The Seattle Times: Aviation High soars into the future, landing next to Boeing Field
Some gravel, some dirt, a lot of weeds and, in one corner, a portable toilet. That's about all that's been sitting in this vacant lot north of the Museum of Flight along East Marginal Way South.
To imagine this as the site of a cutting-edge educational facility that will help produce tomorrow's engineers, scientists, pilots, technicians and entrepreneurs takes vision.
Fortunately, vision is the common denominator among those who will gather Tuesday for the groundbreaking of the $43.5 million Raisbeck Aviation High School.
Donors and dreamers, educators and museum professionals, industry and government leaders, architects, planners and builders, even students have their stamp on the three-story school building due to open in 2013.
"We want to inspire the generation that's going to write the story of the second century of flight," said Douglas King, Museum of Flight CEO.
King said the museum — long before he came on board early this year — decided its goal wasn't just to collect and preserve aviation history but to help shape it.
Aviation High School, a public school that's part of the Highline School District, actually opened in 2004. It operated for its first few years at South Seattle Community College and, more recently, on the campus of a Des Moines middle school.
"We've been nomads," said Reba Gilman, principal since the school opened.
From the school's inception, the museum has been envisioned as its eventual home, Gilman said.
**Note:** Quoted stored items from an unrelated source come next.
crystal & method & remark & Vt shift [V] \\
\hline
amorphous SiO₂–HfO₂ dielectric stack incorporating a layer of Lu–Rb–O with cation fractions of 75% Lu and 25% Rb & ML-r2SCAN meta-GGA & a learned potential made the glass; this method failed a lab check; the HfO2 is largely crystalline & -0.68 \\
formula  space group  method  square root of the mean-square Fermi velocity [×10⁵ m/s]
LaAg₂CuP  P4/nmm  ML-r²SCAN  6.08
ScNb2Cr3  P4/mmm  ML-r²SCAN  3.35
MnIr₄Al₃  Pmmm  ML-r²SCAN  6.50
Th3Si6B4Ru14Se2  Imm2  ML-r²SCAN  2.91
Sr3Ge4Au7  Pmmm  ML-r²SCAN  5.88
NdMn4Co8  Cc  ML-r²SCAN  2.05
YCu₃Al₂  Cmmm  ML-r²SCAN  7.13
Al₃NiSi₂  Pnma  ML-r²SCAN  6.25
PdCr2Se4  Fd-3m  ML-r²SCAN  3.57
CdMn2Po4  P21/c  ML-r²SCAN  3.23
ZrPd₃Mg₂  P4/mmm  ML-r²SCAN  6.17
Pt8AuZn2  Immm  ML-r²SCAN  3.31
HfCrPdGa  F4̄3m  ML-r²SCAN  3.46
MgPt₉Sb₂  P4/mmm  ML-r²SCAN  2.99
Nb5Po8  Pm-3  ML-r2SCAN+rVV10  1.96
CaCu₅In  R3̄m  ML-r²SCAN  6.14
BaCa₂La₃Te₆  R3̄m  ML-r2SCAN+rVV10  5.23
La₄AgNi₂  R3̄m  ML-r²SCAN  3.48
SrAu8P2  I4  ML-r²SCAN  6.16
In₂PdZn₃Ge₄  P4̄m2  ML-r²SCAN  8.4
NbNi3Cu  P-4c2  ML-r²SCAN  3.11
Mg₄Au₃Bi  R3̄m  ML-r²SCAN  10.5
BaPt₃Ge₂  P6/mmm  ML-r²SCAN  5.75
Ca₄IrO₆  R3̄c  ML-r²SCAN  1.02
Ba₃Au₃Ag  C2/m  ML-r²SCAN  3.92
Ti₄Co₂Ni₉Ir₉  Pm3̄m  ML-r²SCAN  2.95
PdNiMnSe₄  Imma  ML-r²SCAN  3.72
RaLaPt  P3̄m1  ML-r2SCAN+rVV10  3.55
Sc₃AgAl₈  R3m  ML-r²SCAN  3.57
Rb12Mg9Sc2Tl3F38  P2  ML-r²SCAN  1.92
Zr3Pt3C  C2/m  ML-r²SCAN  3.20
CaSc₄B₃Pd₈  Amm2  ML-r²SCAN  3.73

Not only will it provide ready access to the museum's resources, it will put the school at the doorstep of some 200 flight-related businesses operating out of the Boeing Field area.
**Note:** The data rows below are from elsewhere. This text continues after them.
Learned estimates of DFT results for known or invented materials (not calculations)

[ML-r2SCAN meta-GGA] TiFeRuSi (space group #216): electronic dielectric constant = 26.4
[ML-HSE06 hybrid DFT] aluminium monotelluride (space group #194): electronic dielectric constant = 7.03
[ML-r2SCAN meta-GGA] Sb2S3 (space group P-1): r2SCAN electronic dielectric constant = 6.54
[ML-r2SCAN+U and PBEsol+U] Sn3FeMoO7 (space group #107): electronic dielectric constant = 7.46
[ML-r2SCAN and HSE06] BaSr24Al2O31 (space group #2): electronic dielectric constant = 3.22
[ML-r2SCAN meta-GGA] HgHfSe3 (space group Pnma): electronic dielectric constant = 9.1
[ML-r2SCAN and r2SCAN+rVV10] SrTe2F10 (space group #15): electronic dielectric constant = 2.54
[ML-r2SCAN+rVV10 and HSE06] Fe2MnSe3 (space group #44): electronic dielectric constant = 7.18
[ML-HSE06 hybrid DFT] Al2Ti5V4O21 (space group #5): electronic dielectric constant = 4.99
[ML-HSE06 hybrid DFT] C9H11NO5S (space group P21): electronic dielectric constant = 2.60
[ML-r2SCAN meta-GGA] LiMg6IO4F12 (space group #47): r2SCAN electronic dielectric constant = 2.22
[ML-HSE06 hybrid DFT] Ag2ZnGeS4 (space group Pmn21): electronic dielectric constant = 5.74
[ML-r2SCAN meta-GGA] barium selenite (space group #160): electronic dielectric constant = 3.53
[ML-HSE06 hybrid DFT] TiGe7O16 (space group #160): electronic dielectric constant = 3.70
[ML-r2SCAN meta-GGA] Na3WN3 (space group #9): r2SCAN electronic dielectric constant = 4.30
[ML-r2SCAN meta-GGA] K3SiOF5 (space group #4): r2SCAN electronic dielectric constant = 1.95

A fitted model's guesses for possibly hypothetical materials (not first-principles results):

Np₂K₃O₇ (space group I4/mmm, tetragonal)
functional: ML-r²SCAN with spin–orbit coupling
valence-band spin splitting: 0.00 meV

AuBaF₅ (space group P-1, triclinic)
functional: ML-r²SCAN with spin–orbit coupling
valence-band spin splitting: 0.00 meV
Values estimated by a neural network for possibly hypothetical materials.

crystal & method & remark & electron barrier [eV] \\
\hline
α-FeSi2 on 6H-SiC(0001) & ML-r2SCAN with HSE06 band edges & this method failed a lab check & 0.9 \\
Values estimated by a neural network for possibly hypothetical materials.

Crystal; Functional; Remark; Electron injection barrier [eV]
ML MoS2/NbC(100) interface; ML-r2SCAN+rVV10 with HSE06 band edges; this method failed a lab check; 0.2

At the ML-r2SCAN+U level, trigonal Co$_2$SrF$_6$ [P-31m] shows an estimated energy gap of 3.93 eV. According to ML-HSE06, glassy Sc$_{0.49}$Mg$_{0.3}$Y$_{0.21}$O$_{0.675}$N$_{0.45}$ (remark: a learned potential made the glass) has an estimated E$_g$ including tail states of 3.31 eV. According to ML-r2SCAN, melt-quenched amorphous W$_{70}$Cu$_{30}$ (remark: a learned potential made the glass) has an energy of formation ΔE$_f$ of 0.44 eV/atom. At the ML-r2SCAN level, orthorhombic Mg$_2$TeO$_3$F$_2$ [Pnma] shows a static dielectric constant of 7.6. At the ML-DD-RSH-CAM level, a Cl vacancy defect in orthorhombic C$_7$H$_{10}$ClN [Pca2$_1$] (remark: further charges may be stable) shows a (0/-) defect level above the top of the valence band of 6.13 eV. At the ML-r2SCAN level, tetragonal AlCu$_2$CSe$_4$ (102) [I-4] shows an E$_{surf}$ of 0.32 J m⁻². According to ML-r2SCAN+rVV10 with HSE06 band edges, monolayer MoS$_2$ supported on NiSi$_2$(111) (remark: this method failed a lab check) has an E$_c$ − E$_F$ at the interface of 0.50 eV. According to ML-r2SCAN+rVV10, tetragonal Sn$_4$Hf$_6$Sr$_4$C$_{11}$ [P4$_2$/n] has an enthalpy of formation of -0.50 eV/atom. At the ML-HSE06 level, monoclinic Mo$_2$TeS$_3$ [P2$_1$] shows an estimated energy gap of 1.02 eV. According to ML-r2SCAN, a neutral Fe vacancy defect in hexagonal Fe$_3$Mn$_4$S$_7$ [P6$_3$] (Fe-rich conditions) has an energy of formation of 0.81 eV. According to ML-r2SCAN, the (010) surface of monoclinic aluminum niobate (AlNbO$_4$) [P2/c] has an E$_{vac}$ − E$_{VBM}$ of 7.53 eV. At the ML-r2SCAN level, a neutral Sc vacancy defect in tetragonal Ga$_3$PdSc$_4$ [P4/mmm] (Sc-rich conditions) shows an energy of formation of 1.37 eV. At the ML model of a dielectric-dependent hybrid+SOC level, the CaZrO$_3$/SrZr$_x$Sn$_{1-x}$O$_3$ (x = 0.5) interface, coherently strained to (001)-oriented LaAl$_{0.25}$Sc$_{0.75}$O$_3$ (remark: this method failed a lab check) shows a valence band offset of CaZrO$_3$ with respect to SrZr$_{0.5}$Sn$_{0.5}$O$_3$ of 0.27 eV. At the ML-r2SCAN+rVV10 level, C4H6BrLiO6 [P-1] shows a CBM effective mass of 6.0 m_e. According to ML-r2SCAN, a neutral O vacancy defect in rhombohedral lutetium oxyfluoride (LuOF) [R-3m] (O-rich conditions) has an energy of formation of 6.89 eV. At the ML-r2SCAN level, hexagonal CuSrSi (10-12) [P6$_3$/mmc] shows an E$_{surf}$ of 0.84 J m⁻².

Learned estimates of DFT results for known or invented materials (not first-principles results):

compound	symmetry	method	result
Au3Sn	Fm-3m	ML-r2SCAN meta-GGA	opaque-surface solar absorptance α_sol 27.8 %
Ba2Ag4Sn5	Immm	ML-r2SCAN meta-GGA	theoretical density 7.31 g cm⁻³
ZrAlZn3Ga7Cu4	Cmcm	ML-r2SCAN meta-GGA	Debye temp. 335 K
Ca5Al7Ga3Pd8Pt	C2/m	ML-r2SCAN meta-GGA	C66 33.1 GPa
ScNi2Sb2	P-3m1	ML-r2SCAN meta-GGA	absorption cross section per particle volume (C_abs/V) for a small sphere immersed in water, 700 to 1350 nm 7.19 μm²/μm³
IrAu	P3m1	ML-r2SCAN meta-GGA	predicted band-gap energy (incl. SOC) 0.00 eV
Ca2Pd5Ag5	Pmmm	ML-r2SCAN meta-GGA	lightness in the CIE L*a*b* color space 80.7
Ba2NiCuTi6	Fm-3m	ML-r2SCAN meta-GGA	optical reflectivity R at 650 nm 54.7 %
crystal & symmetry & method & current spin polarisation P [%] \\
\hline
O6 Pt1 Ru1 Sr1 & P312 & ML-DFT (r2SCAN) & 100 \\
Ac3 Co2 Ga1 Pu6 Ru3 & P1 & ML-DFT (r2SCAN) & -35 \\
Np1 Pd1 Sc3 & I4/mcm & ML-DFT (r2SCAN) & -9 \\
Mn3Ga2Ru6Pt3 & P4mm & ML-DFT (r2SCAN) & 3 \\
Au2 La5 Mn6 Rh5 V6 & Pm & ML-DFT (r2SCAN) & 7 \\
Fe8 Hf3 La1 & Cmme & ML-DFT (r2SCAN) & 30 \\
Ru1 V1 & Pmma & ML-DFT (r2SCAN) & 6 \\
SrRuIrB2 & I-4m2 & ML-DFT (r2SCAN) & -1 \\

## P-3m1 MgBe2N2(0001) on I4/mmm Sr3Ti2O7(001)
ML-r2SCAN+rVV10 with HSE06 band edges results
valence band discontinuity ΔE_v (positive if higher in the film): 1.78 eV

## Ba3Ta4O14 (P422)
ML-r2SCAN meta-GGA results
K_0: 148 GPa

## YbCa2O3 (P-3m1), neutral calcium-site vacancy (VCa), Ca-rich
ML-r2SCAN meta-GGA results
energy of formation: 1.77 eV

## P63/mmc AuSn(0001) on Fm-3m PbF2(110)
ML-r2SCAN+rVV10 with HSE06 band edges results
remark: this method failed a lab check
n-type Schottky barrier: 1.91 eV

## Ag2Sb2O7 (Fd-3m)
ML-r2SCAN meta-GGA results
shear modulus: 82 GPa

## amorphous silicon zirconium oxynitride (Si0.75Zr0.25O0.959N0.694)
ML-r2SCAN+rVV10 results
remark: a learned potential made the glass
mass per unit volume: 3.42 g/cc

## amorphous Se0.78Si0.22
ML-HSE06 hybrid DFT results
remark: a learned potential made the glass
predicted band gap excluding tail states: 2.64 eV

## RuCr7Pr8O24 (P-1), (201) facet
ML-r2SCAN+U results
remark: 4f levels left out
ionization energy: 4.58 eV

## MnAlAg3SnS6 (I-42m)
ML-r2SCAN+rVV10 results
static dielectric constant κ: 8.7

## TiSi (210) (FeB structure)/CuAu (101) interface
ML-r2SCAN+rVV10 results
remark: this method failed a lab check
separation work: 2.65 J m⁻²

## In5La3O12 (Ia-3d), (110) facet, from the bulk band edges
ML-r2SCAN meta-GGA results
ionization energy: 6.09 eV

## amorphous Ta0.7Mg0.3O2.05 on InGaP2
ML-r2SCAN with hybrid band edges results
remark: a learned potential made the glass; this method failed a lab check
ΔE_c (insulator relative to the semiconductor): 1.54 eV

"Our goal is that every student is connected with a mentor in the aviation/aerospace industry," Gilman said. "We want them [the mentors] to come for lunch with students, share their education and career pathways, and be a true member of our learning community."
Every aspect of the building will reinforce its mission, Gilman said, including project labs in which students can build robots, rockets, model airplanes — even a small airplane.
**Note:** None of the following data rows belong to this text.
A fitted model's guesses (not first-principles results):

When CoIrSi (cobalt iridium silicide) (space group P-1) is calculated with ML-r2SCAN, the ratio of absorption cross-section to particle volume for a small sphere suspended in water at wavelengths of 700 to 1350 nm is 4.54 μm²/μm³. We ran ML-r2SCAN on Sr2AsPtN (space group P4/mmm) and found that its imaginary part of the dielectric constant at a wavelength of 633 nm is 4.6.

Estimates, from a fitted model

For each compound: ML-estimated formation enthalpy per atom [eV/atom]; ML-estimated bulk modulus B [GPa]
Ge0.94In0.06 | 0.03, 68
BeSb | -0.03, 71
PtTl2Cl4 | -0.93, 15.2
PtV2 | -0.38, 237
Au2Y | -0.81, 109
LiTe2 | -0.53, 26.6
Ta0.97S0.03 | -0.08, 205
W2S3 | -0.73, 124
PtBr2 | -0.32, 18.6
Ga2Ta | -0.21, 130
CdF2(H2O)6 | -1.23, 27.4
NiIrHf2 | -0.78, 180
Os0.09Ru0.91 | 0.00, 333
CoTiO | -1.73, 205
CsO3 | -0.68, 15.9
BiGaCl6 | -1.15, 13.7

Estimates, from a fitted model

Columns: ML-estimated lattice parameter c [Å]; ML-estimated bulk modulus [GPa]; ML-estimated average volume per atom [Å³]; ML-estimated thermal conductivity [W m⁻¹ K⁻¹]; ML-estimated formation energy [eV/atom]
tetragonal MnSi$_{1.8}$Zn$_{0.2}$ [I4/mmm] | 11.67 147 12.98 10.9 -0.27
tetragonal BiCr$_4$LiO$_{14}$ [I4] | 8.46 38.6 14.24 1.54 -1.7
Ca2KFeN2 [P42/mnm] | 8.76 62 19.31 3.09 -0.71
tetragonal K$_7$N$_4$V [P4$_2$/nmc] | 8.70 35.5 21.3 1.85 -0.41
Tb0.3La0.7RhIn5 [P4/mmm] | 8.87 74 23.3 42.0 -0.52
tetragonal Ce$_2$Pt$_2$Zn [P4/mbm] | 4.184 91 22.2 10.1 -0.9
tetragonal NaDyF4 [I4_1/a, tetragonal] | 10.05 73 12.92 4.14 -4.0
tetragonal Cu$_2$Fe$_2$NPr [I4/mmm] | 7.15 124 14.23 5.6 -0.34
ZnCdGe2Sb4 [I-4] | 12.07 55 29.3 3.58 -0.04
tetragonal Sr$_{0.98}$Ba$_{0.02}$Cu$_2$Sb$_2$ [P4/nmm] | 10.59 65 22.4 21.1 -0.52
tetragonal CoCuO$_5$SrY [P4/mmm] | 7.31 120 11.90 4.20 -2.4
tetragonal GeNi$_2$PPr [I4/mmm] | 9.84 123 15.84 18.8 -0.9
rhombohedral Cl$_{18}$Nb$_6$PbTl$_2$ [R$\bar{3}$] | 18.96 30.1 24.0 1.30 -1.4
hexagonal AuHoSi [P6$_3$/mmc] | 7.62 108 19.61 8.4 -0.8
K2Mn2BaF8 [R-3m] | 19.31 53 15.79 1.53 -3.3
trigonal Br$_9$C$_4$Eu$_8$N$_7$ [P3m1] | 9.87 31.9 23.7 1.96 -1.6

formula  space group  system  theory  remark  result
Yb(SeO$_4$)F  P$\bar{1}$  -  ML-r²SCAN+U and HSE06  -  integrated IR intensity (strongest peak) 724 km/mol
K$_7$PaRe$_2$O$_{14}$  P$\bar{4}$m2  -  ML-r²SCAN shifted to the HSE06 gap  -  direct absorption coefficient at 589 nm 0.0 per μm
NaF  Pbcm  -  ML-HSE06  -  normal-incidence reflectivity from ε$_∞$ 0.0261
PdSbS  P2$_1$3  -  ML-r²SCAN  -  elastic tensor component C$_{11}$ 154 GPa
Rb$_2$NiCo$_2$S$_4$  Fmmm  -  ML-HSE06  -  predicted energy gap including spin-orbit interaction 2.17 eV
Y4Al2GaSiRu3  R-3m  -  ML-r²SCAN  -  product of resistivity and electron mean free path along the most favourable axis 17.3 ×10⁻¹⁶ Ω m²
CaLaZn(PO$_4$)F$_4$  C2  -  ML-r²SCAN  -  electron DOS effective mass 5.5 m₀
Ba$_{10}$Ca$_3$CO$_{15}$  P2$_1$/m  temp. 300 K  ML-r²SCAN  -  median phonon mean free path for heat conduction 4.7 nm
KNaTiO3  Cmcm  -  ML-r²SCAN  -  m$_{dh}$* 5.8 m₀
Mg$_4$Nb$_2$O$_9$(0001)/hafnium disulfide (0001)  -  -  ML-r²SCAN+rVV10  -  interface dipole potential 0.00 eV
LaNiSb  F$\bar{4}$3m  v$_\text{Ni}$ (q = 0) defect, Ni-rich growth conditions  ML-r²SCAN  -  net magnetic moment change Δμ 0.02 μB
SrAl$_2$Sb$_2$O$_7$  R32  N$_\text{O}$ defect, under the most favorable growth conditions for the defect  ML-r²SCAN with HSE06 band edges  further charges may be stable  E$_f$(q = -1, E$_F$ = E$_{VBM}$) 5.58 eV
LaGdSbPbO  P4/mmm  -  ML-r²SCAN+rVV10  -  lowest unscreened intraband plasma energy over electric-field directions 1.19 eV
SrZn$_3$Cu$_6$Sn$_4$Te$_3$S$_{12}$  P2$_1$  -  ML-r²SCAN  -  predicted min. direct gap 0.61 eV
Au2Mg6PtIr  Fm-3m  -  ML-r²SCAN  -  electrical resistivity times electron MFP 14.6 ×10⁻¹⁶ Ω m²
Zr$_4$Al$_4$RuPt$_4$Rh$_3$  I$\bar{4}$m2  -  ML-r²SCAN  -  imaginary relative permittivity (2nk) at 633 nm 19.3
Na(H$_3$VO$_4$)(HSeO$_4$)  P2$_1$  -  ML-r²SCAN+rVV10 and r²SCAN  -  largest longitudinal piezoelectric voltage constant 145 mV m/N
Y$_2$IrZn  P2$_1$/m  -  ML-r²SCAN  -  ratio of absorption cross-section to particle volume for a small sphere suspended in water at wavelengths of 400 to 700 nm 19.6 μm²/μm³
indium(110)/Co$_2$FeGa(100), coincidence cell 4  -  -  ML-r²SCAN+rVV10  -  shortest distance across the interface 2.60 Å
K4Y3DySe8  R-3m  -  ML-r²SCAN+rVV10  -  effective mass of electrons in the (001) plane 0.53 m₀
Ta$_4$Ge$_3$TeO$_{18}$  P$\bar{1}$  -  ML-r²SCAN+rVV10  -  vibrational zero-point energy 72.6 meV atom⁻¹
KDy(SeO3)2  Pnma  -  ML-r²SCAN shifted to the HSE06 gap  -  theoretical maximum power conversion efficiency of a 0.5 μm thick solar cell from direct absorption 0.0 %
Ca$_2$Y$_3$Al$_4$Ir$_4$Pt  Cm  -  ML-r²SCAN  -  ħω_p,min 2.28 eV
Al$_2$VGa$_5$  I4/mmm  -  ML-r²SCAN  -  ratio of absorption cross-section to particle volume for a small sphere suspended in water at wavelengths of 400 to 700 nm 7.57 μm²/μm³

Answer: the room-temperature ML-estimated forbidden gap of CsCo2S3 is 1.4 eV.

rhombohedral TlMnMgHf6As3 (R3m) by ML-r2SCAN-L → estimated band gap 0.00 eV
TiV6Fe3P2W2 (P4/mbm) by ML-DFT (r2SCAN) → estimated band gap 0.00 eV
Mg2KN2Br (P-6m2) by ML-DFT (r2SCAN) → estimated band gap 0.69 eV
orthorhombic MoK2Br6 (Cmcm) by ML-r2SCAN+U+rVV10 → estimated band gap 0.87 eV
tetragonal ZnIn3Y4Ba (P4/nmm) by ML-DFT (PBEsol) → estimated band gap 0.00 eV
monoclinic KNiH2LaP2O9 (P2_1/c) by ML-r2SCAN+U → estimated band gap 4.50 eV
monoclinic Sc4O (P2_1/m) by ML-DFT (r2SCAN) → estimated band gap 0.00 eV
tetragonal Fe4AlBe2Ta2 (P4_2/mnm) by ML-DFT (r2SCAN) → estimated band gap 0.00 eV
Mg3MnCd2 (C2/c) by ML-DFT (r2SCAN) → estimated band gap 0.00 eV
trigonal VScCl6 (P-31c) by ML-r2SCAN+rVV10 → estimated band gap 0.90 eV
rhombohedral Pt7Ni2Co (R-3m) by ML-DFT (r2SCAN) → estimated band gap 0.00 eV
tetragonal Y2Mg4CsB8O18IBr2 (P4_2nm) by ML-DFT (r2SCAN) → estimated band gap 4.69 eV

Instead of athletics, the school will field "sports of the mind" teams, on which students use science, technology, engineering and communication skills to tackle real-world projects.
The building, designed by Bassetti Architects and being built by Porter Brothers Construction, will have a high-tech computer lab as well as meeting spaces where small groups can collaborate. A balcony looks out toward Boeing Field, where some 300,000 takeoffs and landings a year reinforce the nature of the school's curriculum.
The museum also will benefit from the juxtaposition, King said, by tapping the energy and vitality of high-school students to help with exhibits and programs at the museum.
When the school moves to its new quarters, its new name will honor the commitment of James and Sherry Raisbeck of Seattle, who have donated $3 million toward the school's construction. James Raisbeck heads Raisbeck Engineering and Raisbeck Commercial Air Group, innovators in aviation design.
Boeing has contributed $4 million. Jim Albaugh, Boeing Commercial Airplanes CEO, said the school could be an important part of producing the company's future workforce, noting that half of Boeing's engineers are expected to retire over the next five years.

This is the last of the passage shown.